Thus from a mixture of all kinds began,
                  That het'rogeneous thing, an Englishman:
                  In eager rapes, and furious lust begot,
                 Betwixt a painted Britain and a Scot.

Thus Daniel Defoe, author of Robinson Crusoe, in 1701 reviewed a “mongrel half-bred race”: an amalgam of the “Scot, Pict, Britain, Roman, Dane,” and later of French and Flemish, that formed the English nation (and the fattest dictionary in the world). Study of earlier English texts thus corresponds remarkably to the current state of English today: a global language, continually enriched by peoples of distant and diverse origins. Nobody has ever owned the English language, or its literatures. But there have been attempts to make the language serve purposes of state— “the King’s English”—and to regulate its usage. This course pays tribute to the wonderful generic and linguistic variety of pre-modern English—and to imaginative texts that have inspired poets and novelists such as Seamus Heaney and Philip Pullman.

Ironically, the text regarded as point of origin for English literary tradition—compulsory reading for English majors in England until very recently—is Beowulf, a tale set not in England at all, but in Germanic and Scandinavian territory. Marie de France, who tells of werewolfs, magical ships and expiring lovers, lived in England but was de France and wrote in French, the language of the ruling class (for three hundred years). The great romance Sir Gawain and the Green Knight combines French courtliness with native, Anglo-Saxonish vigor to produce one of the great psychological masterpieces of the language. Geoffrey Chaucer’s most compelling creation is his Wife of Bath; the quest in her tale for what women most desire recently inspired Wendy Steiner’s Freudian opera The Loathly Lady. Chaucer’s fictional medieval Wife bears striking resemblances to a real one: Margery Kempe, a housewife who mothered fourteen children before traveling to Jerusalem; she returned to tell all in her Book of Margery Kempe, the first autobiography in the English language.

The religious Reformation of the 1530s saw England turn from a thousand years of Catholicism (and Celtic Christianity before that) to Protestantism.

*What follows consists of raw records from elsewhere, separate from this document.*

Simulation summary

formula; symmetry; case; method; calculated band gap [eV]
C3NH5Br; -; two-dimensional (2D) nanosheet; SCAN; 4.37
PbAg2SiSe2Te2; C2; -; PBEsol; 0.55
ordered PuAs0.75P0.25; Pm-3m; -; HISS; 0.00
ZnMgSSe; Pm; +1.6% biaxial strain in the (001) plane, other dimensions held; HSE06; 3.03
crystal, space group, system, theory, result
rhombohedral MgHgO2, "R-3m, No. 166", -, HSE06 hybrid DFT, "electron Fermi-surface complexity factor calculated with the HSE06 hybrid functional 9.2; minimum eigenvalue of the electron effective mass tensor at the HSE06 level 0.33 m0; me* (HSE06, heaviest direction) 1.46 m0; assured n-type complexity factor calculated with the HSE06 hybrid functional 9.2; assured m*_DOS,e (HSE06) 1.92 m0; minimum vertical separation between the two lowest conduction bands near the CBM (HSE06, up to 5 eV) 3.40 eV"
monoclinic LaGaTe2, "P2_1/m, No. 11", -, r2SCAN meta-GGA, compression modulus 47 GPa
monoclinic Ti16C5N3, "Cm, No. 8", -, r2SCAN meta-GGA, volume 12.9 A^3/atom
tetragonal Ta2Mo3, "I4/mmm, No. 139", (110) facet, r2SCAN meta-GGA, "molecular H2O adsorption energy (DFT, r2SCAN) -0.68 eV"
inverse spinel magnesium thioindate, "Imma, No. 74", -, DD-RSH-CAM with spin-orbit coupling, theoretical energy gap 2.39 eV
orthorhombic Cu4Te3Se, "Pmm2, No. 25", -, HSE06 hybrid DFT, theoretical energy gap 0.00 eV
cubic GdSn3, "Pm-3m, No. 221", -, r2SCAN meta-GGA, ρ_calc 8.19 g/cc; decomposition energy (negative if stable) 46 meV/atom; energy of cohesion 3.87 eV per atom; N(EF) 0.58 per eV per atom
hexagonal ErNiIn, "P-62m, No. 189", -, r2SCAN+rVV10, ρ_calc 9.86 g/cc; decomposition energy (negative if stable) 3 meV/atom; N(EF) 0.83 per eV per atom
MgGaVO4, P4122, (110) surface, r2SCAN+U, E_vac − E_VBM 4.99 eV
triclinic Ba24AuMo7O48, "P-1, No. 2", -, r2SCAN meta-GGA, ΔEf -2.69 eV per atom
GaAlAsP, I212121, "neutral Al vacancy, Al-rich", r2SCAN meta-GGA, defect formation enthalpy ΔHf 4.86 eV
orthorhombic Mg3V2O8 (magnesium orthovanadate), "Cmce, No. 64", point defect Cr(V), "the study of a defect (r2SCAN, against HSE06's band edges)", "defect formation energy for a midgap Fermi level, minimized over the allowed atomic chemical potentials 0.33 eV"
Li3Zn3Ge6O16, P21, -, r2SCAN meta-GGA, rigidity modulus 70 GPa; elastic modulus 181 GPa
antifluorite disodium sulfide, "Fm-3m, No. 225", -, HSE06 hybrid DFT, theoretical energy gap 3.57 eV
triclinic Cs24Cr7NbO28, "P1, No. 1", -, HSE06 hybrid DFT, ΔEf -1.74 eV per atom
orthorhombic PtSbTe, "Pbca, No. 61", -, r2SCAN+rVV10, rigidity modulus 33 GPa; elastic modulus 89 GPa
Calculations on Ag₂SiSe₃ [No. 14] with DD-RSH-CAM with spin-orbit coupling yield a computed bandgap difference (lowest direct − fundamental, DD-RSH-CAM) of 0.05 eV.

Computed values

Compound & Space group & Method & Average DOS within approximately ±0.4 eV of the Fermi level [states/eV per atom] \\
\hline
Ca$_{2}$ZnGa$_{4}$Al$_{3}$ & P-4m2, no. 115 & HSE06 & 0.191 \\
| Crystal | Symmetry | Theory | Result |
|---|---|---|---|
| TiFe<sub>4</sub>Ga<sub>3</sub> | Pmmm, #47 | r2SCAN | magnetic moment 1.13 Bohr magnetons per atom |
| ZnMnO<sub>2</sub> | Pna2<sub>1</sub>, #33 | r2SCAN+U shifted to the HSE06 gap | long-wavelength refractive index 1.97; clamped-ion dielectric permittivity ε(∞) 3.87; refractive index at 589 nm 2.09; static electronic birefringence 0.008; Δn(589 nm) 0.032; energy at which direct absorption first reaches 1 per micrometre 2.29 eV |
| Li<sub>3</sub>AgCl<sub>4</sub> | Pmn2<sub>1</sub>, #31 | r2SCAN | per-atom electron population of the occupied Ag(4d) states 9.9; centre of gravity of the occupied Ag 4d states with respect to the top of the valence band -1.16 eV; per-atom electron population of the occupied Cl(3p) states 5.7; centre of gravity of the occupied Cl 3p states with respect to the top of the valence band -2.19 eV |
| Nb2WMo | F-43m | r2SCAN | atomic volume 16.7 A^3/atom |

Poets now needed both to disavow this “superstitious” past while yet saving selected parts of it for the new English Protestant nation. Preeminent here was Edmund Spenser, refashioning the knightly quest to seek Gloriana—the glorious Elizabeth I—among the perfidious deceptions, the smells and bells, of Catholic power. Shakespeare, Elizabeth’s greatest playwright, looks to an enchanting past in A Midsummer Night’s Dream and to an uncertain future in Macbeth, a play to please the new monarch, James VI of Scotland (and James I of England). James’s son, Charles I, marries a Catholic, develops theories of absolute monarchy, and is beheaded by forces of parliament in 1649. We thus end in civil war, a time as poignant and defining in English memory as the American conflict of 1861-5; the sensuous and sometimes surreal poetry of royalist Andrew Marvell thus battles the fierce, dark materials energy of blind puritan parliamentarian, John Milton.

Examination will be by a series of essays and quiz or two; there are no current plans for a midterm or final.